## Task details
Can you copy the lines from the one that contains "crystal; symmetry; case;" through the end of the material below, exactly and with nothing else?

## Data provided

::::

DFT results

crystal; symmetry; case; theory; remark; calculated Eg (direct) [eV]; lab value
VN; I41md; -; MVS; doubtful: the gap is so narrow that the bands may be crossed or inverted; 0.169; -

::::

## Output for this task
crystal; symmetry; case; theory; remark; calculated Eg (direct) [eV]; lab value
VN; I41md; -; MVS; doubtful: the gap is so narrow that the bands may be crossed or inverted; 0.169; -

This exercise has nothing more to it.